The war of the super-smartphones continues to heat up, and, at the moment, most of the combat seems to be between Apple’s iPhone and the multiplying array of competitors running Google’s (GOOG) Android operating system.
Despite the weak economy, consumers seem to crave these hand-held computers, which typically cost around $200. Apple (AAPL) this week said it can’t make enough of its new iPhone 4 models to meet strong demand. HTC, the Taiwanese-based manufacturer behind many of the better-known Android phones, also is struggling to meet demand for models like the Droid Incredible on Verizon (VZ) and the Evo 4G on Sprint (S).
Now, the Korean electronics giant, Samsung, has begun rolling out an impressive new line of iPhone competitors that run on Android. These new super-smartphones are called the Galaxy S Series, and Samsung has managed to get all four top U.S. wireless carriers to agree to start selling them this summer. They share most of the same guts, but carry different model names and exterior designs.
I’ve been testing the first two Galaxy S phones, the T-Mobile Vibrant and the AT&T (T) Captivate, both of which cost $200 with a two-year contract. Neither has all the features of Apple’s latest model, like a front-facing camera for video calls or an ultra–high resolution screen, but they are worthy competitors. They have some attributes the iPhone lacks, like bigger screens and better integration of social networking.
The AT&T Captivate and T-Mobile Vibrant have bigger screens than the iPhone but lack frontfacing cameras.
The T-Mobile Vibrant has rounded corners and a prominent border that make it look very much like last year’s iPhone 3GS model. The AT&T Captivate is more angular and, to my taste, looks sleeker. Though the two phones share the same battery, the Vibrant claims better battery life. The Vibrant is longer but a bit lighter.
Both phones are multi-touch models which lack physical keyboards, though the upcoming Sprint version, the Epic, will have a slide-out physical keyboard and a front-facing camera.

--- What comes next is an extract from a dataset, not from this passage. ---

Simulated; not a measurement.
{"formula": "C5H5Cs", "space_group": "Pnma", "property": "lattice thermal conductivity", "of": {"temperature_K": 600}, "method": {"name": "the phonons' Boltzmann equation with three-phonon, four-phonon and isotope scattering, and wave-like tunnelling between branches, on forces from r²SCAN+rVV10", "program": "The DFT code, phono3py 4.13 and FourPhonon 1.3, with our own scripts for the force constants", "known_error": "In our tests near 300 K, some in PBEsol, crystals that were too anharmonic for this method or had imaginary modes came out at 0.3 to 4 times the measured value."}, "notes": ["Wavevectors q are in the reciprocal axes of the conventional cell.", "The remaining notes are on the crystal's structure and ground state.", "The gap in r²SCAN+rVV10 is typically 20 to 30% too narrow, by our tests."], "caution": "Some of these results are doubtful; see the notes after them.", "values": {"conductivity_W_per_m_K": null}, "structure": {"cell": {"a": 11.371, "b": 8.57, "c": 5.498}, "sites": [["Cs", "4c", 0.138, 0.25, 0.0188], ["C", "4c", 0.4265, 0.25, 0.0635], ["C", "8d", 0.1026, 0.6165, 0.7011], ["C", "8d", 0.1498, 0.6675, 0.9252], ["H", "4c", 0.4588, 0.25, 0.8786], ["H", "8d", 0.0904, 0.4975, 0.6394], ["H", "8d", 0.1796, 0.5954, 0.075]], "relaxed_in": "r²SCAN+rVV10", "starting_structure": "a measured one from the Crystallography Open Database"}, "ground_state": {"method": "r²SCAN+rVV10", "program": "dft", "energy_above_hull_meV_per_atom": 49, "magnetic_order": "none"}, "notes_on_the_results": {"notes": ["The conductivity isn't settled, since the calculation gives its phonons a mean width of 30.7% of their frequencies, counting none as over 100%, which is too wide for the method, whose limit is 8%. That width may be the method's error, since the crystal has stiff bonds, with phonons up to 3215 cm⁻¹, and where such bonds swing, as in a molecular ion, this method can overstate four-phonon scattering. Without four-phonon scattering, whose calculated rates are unsure once they are so high, the mean width would be 4.8%. The fitted force constants give no imaginary phonon.", "Much of the heat would pass by tunnelling between modes, which this method overestimates in a crystal of weakly bound layers, chains or molecules. The solution itself came to 2.08 W/(m K), as a mean over directions. That and the figures below may be far off, and count as no values. In our tests, crystals that were too anharmonic mostly came out at 0.4 to 0.9 times their measured conductivities, but CuI at 4 times. The force constants were fitted to the forces in 36 randomly displaced supercells, with Born charges found by perturbation theory with r²SCAN.", "By direction, the solution came to 0.78 W/(m K) along a, 2.88 along b and 2.58 along c. The lowest isn't settled, since much of it is tunnelling between modes, which this method overestimates across weakly bound layers or chains. The middle principal value, 2.58, may be too high, since 95% of it is tunnelling between modes, which this method overestimates across weakly bound chains or molecules.", "The heat capacity is 2.17 MJ/(m³ K). In displacements as large as classical thermal motion's, the cubic forces are 19% of the harmonic ones. The strongest bonds set that figure, which says little of a loosely held atom. Over all the modes, most of which carry little heat, the phonons' widths are on average 30.7% of their frequencies, and would be 4.8% without four-phonon scattering. Four-phonon collisions make 33% of the scattering of those that carry the heat.", "Half of the heat is carried by phonons below 29 cm⁻¹, and nine tenths below 79, in a spectrum that reaches 3215 and whose widest gap runs from 1463 to 3148. Half is carried by free paths of over 2.1 nm, in modes that hold 1.3% of the heat capacity. Half is carried by phonons that are faster than 1.4 km/s, and half by those that live longer than 2.0 ps. These medians follow whichever modes still carry the heat, so more scattering can raise them.", "By frequency, 19% of the heat is carried below 20 cm⁻¹, and from there, in steps of 10 cm⁻¹, the shares are 33, 9, 4, 4, 13, 9, 4 and 2%, with 4% above 100. By branch, counted from the lowest at each wavevector, the first 6 carry 17, 25, 9, 4, 6 and 3%, and the other 126 together 36%.", "These are the 8 modes with the largest shares of the heat on this mesh of 105 wavevectors, each with its number of equivalent wavevectors, its frequency, speed and lifetime, and their joint share: branch 2 at q = (0, 1/5, 1/7), ×4, 21 cm⁻¹, 1.5 km/s, 7.6 ps, 4.2%; branch 2 at q = (1/3, 0, 1/7), ×4, 21 cm⁻¹, 1.4 km/s, 6.5 ps, 3.8%; branch 2 at q = (0, 1/5, 0), ×2, 11 cm⁻¹, 1.2 km/s, 19 ps, 3.8%; branch 2 at q = (1/3, 1/5, 1/7), ×8, 24 cm⁻¹, 1.3 km/s, 3.9 ps, 3.1%; branch 3 at q = (0, 0, 1/7), ×2, 23 cm⁻¹, 2.5 km/s, 3.1 ps, 2.7%; branch 1 at q = (1/3, 0, 0), ×2, 14 cm⁻¹, 1.3 km/s, 9.0 ps, 2.7%; branch 1 at q = (0, 1/5, 2/7), ×4, 25 cm⁻¹, 1.9 km/s, 3.8 ps, 2.6%; branch 2 at q = (0, 0, 1/7), ×2, 14 cm⁻¹, 1.5 km/s, 7.3 ps, 2.5%. The modes nearest Γ also stand for the longer waves that the mesh misses, so their shares, and those of the lowest frequencies, depend on the mesh. The four-phonon rates are sampled at random, so the lifetime and share of a mode that is scattered mostly that way can be far off.", "It would be 7% higher without four-phonon scattering, the same with one isotope of each element, and the same by relaxation times, which treat every collision as resisting the flow. Tunnelling between modes gives 91% of it, or 1.9 W/(m K), which is left out of the shares of the heat above. In grains of 100 nm, whose walls scatter every phonon, it is 2.07 W/(m K), or 100% as much. That includes 1.9 W/(m K) of tunnelling, which was calculated again with the walls' scattering added to the modes' widths. Of the heat in those grains, tunnelling aside, half is carried below 30 cm⁻¹ and nine tenths below 80, and the lowest three branches carry 49%. Tunnelling isn't calculated again for the mean values without four-phonon scattering and with one isotope of each element, but is held at 1.9 W/(m K).", "By the fitted force constants, the lowest optical mode at Γ is 29 cm⁻¹, moving the atoms mostly along a, with 75% of its kinetic energy on Cs and 23% on C; and the lowest mode of the waves that double the cell, at q = (1/2, 0, 0), is 20 cm⁻¹, moving the atoms mostly along b, with 74% of its kinetic energy on Cs and 24% on C. Under 40 cm⁻¹ the fit can be off by tens of cm⁻¹, and can hide a weak instability. A mode can be low because its atoms are heavy, so these shares needn't show which atom is held most loosely.", "At 600 K its phonons are strongly damped. Heat then also shifts their frequencies, which is left out, and can change the value by a third or more. The widths and the four-phonon share may be too high, and the conductivity too low, since the crystal has stiff bonds, with phonons up to 3215 cm⁻¹, and where such bonds swing, as in a molecular ion, this method can overstate four-phonon scattering. Hydrogen's zero-point motion is large, and its effect on the force constants is left out. In our test, r²SCAN gave LiH 1.5 times its measured conductivity, and NaH 3 times a pressed pellet's.", "In its harmonic spectrum, by frozen waves, a mode at Γ or on the zone's boundary is too soft, beside the calculation's noise, to be sure of its frequency or that it's real.", "The remaining notes are on the crystal's structure and ground state.", "Its volume ends 7% smaller than in the measured structure from which it began. The calculation leaves out thermal and zero-point expansion."]}, "run_times": {"this_property": ["Drawing of randomly displaced supercells: 3 s on 4 vCPUs (AMD EPYC).", "r²SCAN+rVV10 single point, 40 runs: from 12 s (132 atoms, 6 k-points) to 45 s (220 atoms, 2×2×2 k-mesh) on 16 vCPUs (AMD EPYC), summing to 14 min.", "r²SCAN DFPT permittivity and Born charges with their ground state (44 atoms, 24 k-points, further k-points of its own for the field's response): 18 s on 16 vCPUs (AMD EPYC).", "phono3py and FourPhonon, phonon Boltzmann transport with three-phonon scattering and randomly sampled four-phonon processes, after a fit of force constants to given forces (44 atoms, 105 three-phonon q-points): 7.6 min on 16 vCPUs (AMD EPYC).", "Together these used 5.9 vCPU-hours."]}}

For Android phone makers, a key challenge is to differentiate their models from others offering the same operating system. Samsung has chosen to do so by combining a design that’s almost as thin as the iPhone 4 with a generous, four-inch screen. That’s significantly bigger than the iPhone’s 3.5-inch display, but smaller than the huge 4.3-inch screen on the Evo and the new Motorola (MOT) Droid X, which would force the phones to be larger.
In my tests, phone calls on both models were crisp and clear. Reception on the AT&T model was about the same as on the iPhone 4, which only works on AT&T. The five-megapixel camera took sharp pictures. The camera also did a fine job with video, which is high definition. Battery life was good, though not exceptional. The phones lasted through an average day of varied use.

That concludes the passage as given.